Catalytic conversion of chitin biomass coupling the acetylation of glycerol without additives

Abstract

The efficient upcycling of biowaste into high-value chemicals is a key step toward sustainable biomass utilization. In this study, we report the tandem valorization of chitin and glycerol biowaste using solid acid catalysts without the use of homogeneous additives. The process integrates mechanocatalytic hydrolysis of chitin with subsequent hydrothermal treatment to produce 5-hydroxymethylfurfural (5-HMF), while simultaneously utilizing acetic acid, generated from chitin hydrolysis, to convert glycerol into valuable glycerol acetates.
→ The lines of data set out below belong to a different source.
ML estimates for known or invented materials:

Ni3PtCu2 (Cmmm) was studied in ML-r²SCAN, where its σ_abs/V for a small spherical nanoparticle in water at λ = 400–700 nm equals 16.7 μm²/μm³.

Within ML-r²SCAN, Y2NiZn4Al3 (P-4m2) is found to have a σ_abs/V for a small spherical nanoparticle in water at λ = 400–700 nm of 17.6 μm²/μm³.

TaRh6Sn (P4/mmm) was studied in ML-r²SCAN, where its σ_abs/V for a small spherical nanoparticle in water at λ = 400–700 nm equals 8.39 μm²/μm³.

Within ML-r²SCAN, Mn6AlGa3Fe2Cu12 (P4/mmm) is found to have a σ_abs/V for a small spherical nanoparticle in water at λ = 400–700 nm of 21.3 μm²/μm³.

Within ML-r2SCAN+rVV10, BaCaNi21SbPt11 (R3m) is found to have a σ_abs/V for a small spherical nanoparticle in water at λ = 400–700 nm of 15.9 μm²/μm³.

Zn2CuSbP (Cmc2_1) was studied in ML-r2SCAN+rVV10, where its σ_abs/V for a small spherical nanoparticle in water at λ = 400–700 nm equals 9.9 μm²/μm³.

Within ML-r²SCAN, Y3Co10Sn3P3Ru8 (P-4m2) is found to have a σ_abs/V for a small spherical nanoparticle in water at λ = 400–700 nm of 13.0 μm²/μm³.

Within ML-r²SCAN, V15CuAs3Pd8Pt8 (I4/mcm) is found to have a σ_abs/V for a small spherical nanoparticle in water at λ = 400–700 nm of 11.4 μm²/μm³.

Within ML-r²SCAN, Sc2PdAl6 (Fd-3m) is found to have a σ_abs/V for a small spherical nanoparticle in water at λ = 400–700 nm of 12.6 μm²/μm³.

Sc4SbSe2 (Cmcm) was studied in ML-r²SCAN, where its σ_abs/V for a small spherical nanoparticle in water at λ = 400–700 nm equals 21.6 μm²/μm³.

Within ML-r²SCAN, La3Ru2Ir2Ga4 (Immm) is found to have a σ_abs/V for a small spherical nanoparticle in water at λ = 400–700 nm of 14.8 μm²/μm³.

Within ML-r²SCAN, La3In2Al9 (Immm) is found to have a σ_abs/V for a small spherical nanoparticle in water at λ = 400–700 nm of 11.6 μm²/μm³.

Within ML-r²SCAN, Mg2Au2In (P4/mbm) is found to have a σ_abs/V for a small spherical nanoparticle in water at λ = 400–700 nm of 10.5 μm²/μm³.

Sc4Ge2Bi (R-3m) was studied in ML-r²SCAN, where its σ_abs/V for a small spherical nanoparticle in water at λ = 400–700 nm equals 14.2 μm²/μm³.

SrCaRh2Ge2 (P4mm) was studied in ML-r²SCAN, where its σ_abs/V for a small spherical nanoparticle in water at λ = 400–700 nm equals 21.6 μm²/μm³.

Within ML-r²SCAN, La3Au5 (P-62c) is found to have a σ_abs/V for a small spherical nanoparticle in water at λ = 400–700 nm of 25.9 μm²/μm³.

We systematically investigated the effects of solvent systems and catalyst properties on reaction selectivity and product evolution, revealing that the precise control of solvent composition and reaction time play a crucial role in optimizing product yield. By replacing conventional dimethyl sulfoxide (DMSO) with greener solvents, we achieved comparable yields at lower temperatures and shorter reaction times, improving both efficiency and sustainability. Moreover, mechanistic studies identified surface carboxyl groups on carbon-based catalysts as the primary Brønsted acid sites responsible for chitin depolymerization in mechanocatalytic process and 5-HMF formation in the hydrothermal dehydration reaction. The strong Brønsted acid sites on the solid catalyst efficiently contribute to both 5-HMF formation and glycerol acetylation in this one-pot reaction. These findings offer new insights into biomass valorization and provide a foundation for designing greener and more efficient catalytic processes for biowaste upcycling.